It is one of several ways the organization has exerted its influence over Alabama politics. Many are probably aware of its entree into congressional and U.S. Senate elections over the past few years.

As it turned out, Alabama’s legislative branch, based on Club for Growth’s standards, was not as conservative as one might think. That is, if you base “conservatism” on what is defined as pro-growth policies, i.e., limited regulations and anti-taxation.

The average Republican score in the Alabama House was 15 percent. The average Democrat score was 0 percent.

The Senate was a little higher with an average Republican score of 21 percent and an average Democrat score of 6 percent.

The news was not received all that well by legislators, few of whom were willing to talk on the record. However, one mentioned he would have had to have his finger glued to the “nay” button to do well on this scorecard.

Among the criteria was what Club for Growth called a “massive ad valorem tax scheme.”

The way the club described that matter was it would allow for “a potential 600 percent tax increase on property owners in Montgomery County for the county’s school tax district.”

Why is the entire Alabama Legislature being graded on a Montgomery County tax referendum?

Under the Alabama Constitution of 1901, if local officials want to raise taxes, they must do it through the Alabama Legislature.

Local governments’ powers are limited in Alabama, and to expand them, it often takes an act of the Alabama Legislature through a constitutional amendment or local legislation.
____
#### TASK PROMPT
From the text on Club for Growth's scorecard for the Alabama Legislature, list every average score reported, giving the chamber and party for each.

#### DATA PROVIDED
____
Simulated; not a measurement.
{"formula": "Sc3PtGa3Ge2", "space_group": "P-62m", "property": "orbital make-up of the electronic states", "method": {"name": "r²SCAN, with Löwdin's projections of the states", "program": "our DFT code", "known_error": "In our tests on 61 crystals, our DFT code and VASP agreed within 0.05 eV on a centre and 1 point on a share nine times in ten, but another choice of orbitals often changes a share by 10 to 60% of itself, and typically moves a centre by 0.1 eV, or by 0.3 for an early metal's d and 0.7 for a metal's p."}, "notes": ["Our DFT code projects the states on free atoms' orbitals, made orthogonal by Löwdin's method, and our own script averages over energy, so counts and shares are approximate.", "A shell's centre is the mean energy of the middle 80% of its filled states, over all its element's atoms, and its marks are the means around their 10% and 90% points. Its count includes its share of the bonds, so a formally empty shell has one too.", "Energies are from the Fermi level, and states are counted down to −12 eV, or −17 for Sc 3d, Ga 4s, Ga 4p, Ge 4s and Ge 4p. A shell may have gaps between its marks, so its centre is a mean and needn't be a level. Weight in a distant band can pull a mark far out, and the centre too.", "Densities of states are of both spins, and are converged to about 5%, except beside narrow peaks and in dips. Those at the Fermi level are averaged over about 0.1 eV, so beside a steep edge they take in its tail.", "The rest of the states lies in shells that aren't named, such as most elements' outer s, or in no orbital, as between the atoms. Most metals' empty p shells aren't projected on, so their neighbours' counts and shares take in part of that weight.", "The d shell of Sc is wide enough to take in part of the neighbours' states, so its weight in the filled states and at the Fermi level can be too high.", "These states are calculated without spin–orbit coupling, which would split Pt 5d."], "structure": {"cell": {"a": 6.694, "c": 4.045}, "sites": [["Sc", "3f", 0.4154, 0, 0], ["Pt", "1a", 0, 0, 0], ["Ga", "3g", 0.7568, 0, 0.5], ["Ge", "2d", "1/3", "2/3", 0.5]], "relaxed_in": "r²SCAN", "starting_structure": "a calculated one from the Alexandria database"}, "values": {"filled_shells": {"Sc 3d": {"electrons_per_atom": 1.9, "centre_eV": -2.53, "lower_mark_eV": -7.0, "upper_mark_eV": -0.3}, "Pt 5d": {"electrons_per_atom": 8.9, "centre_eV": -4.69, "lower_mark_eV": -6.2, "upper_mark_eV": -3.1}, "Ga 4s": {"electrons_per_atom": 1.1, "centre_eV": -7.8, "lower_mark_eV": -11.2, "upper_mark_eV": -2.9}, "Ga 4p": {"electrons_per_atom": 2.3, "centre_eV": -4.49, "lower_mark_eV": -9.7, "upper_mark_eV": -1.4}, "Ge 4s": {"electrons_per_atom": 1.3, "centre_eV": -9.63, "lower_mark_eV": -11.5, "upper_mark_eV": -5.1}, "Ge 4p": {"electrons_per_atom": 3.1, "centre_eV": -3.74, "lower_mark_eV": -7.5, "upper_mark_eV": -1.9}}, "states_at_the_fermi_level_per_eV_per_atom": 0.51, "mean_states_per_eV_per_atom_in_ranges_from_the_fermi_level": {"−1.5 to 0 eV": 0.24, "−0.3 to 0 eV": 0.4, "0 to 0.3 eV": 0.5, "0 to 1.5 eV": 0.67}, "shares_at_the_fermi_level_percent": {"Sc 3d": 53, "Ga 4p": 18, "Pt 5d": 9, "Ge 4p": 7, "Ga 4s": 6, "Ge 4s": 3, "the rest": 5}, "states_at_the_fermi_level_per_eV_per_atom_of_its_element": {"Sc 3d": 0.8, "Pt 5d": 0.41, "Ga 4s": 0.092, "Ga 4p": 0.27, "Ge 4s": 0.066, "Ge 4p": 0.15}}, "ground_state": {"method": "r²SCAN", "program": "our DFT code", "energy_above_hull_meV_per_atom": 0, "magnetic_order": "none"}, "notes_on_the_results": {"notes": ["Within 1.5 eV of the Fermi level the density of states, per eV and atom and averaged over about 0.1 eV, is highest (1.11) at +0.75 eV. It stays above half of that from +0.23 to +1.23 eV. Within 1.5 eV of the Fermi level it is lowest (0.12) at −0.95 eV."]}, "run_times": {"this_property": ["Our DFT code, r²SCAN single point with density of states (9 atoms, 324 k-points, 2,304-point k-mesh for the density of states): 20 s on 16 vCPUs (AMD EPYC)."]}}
____
#### FINISHED TASK
- Alabama House, Republican: 15 percent
- Alabama House, Democrat: 0 percent
- Senate, Republican: 21 percent
- Senate, Democrat: 6 percent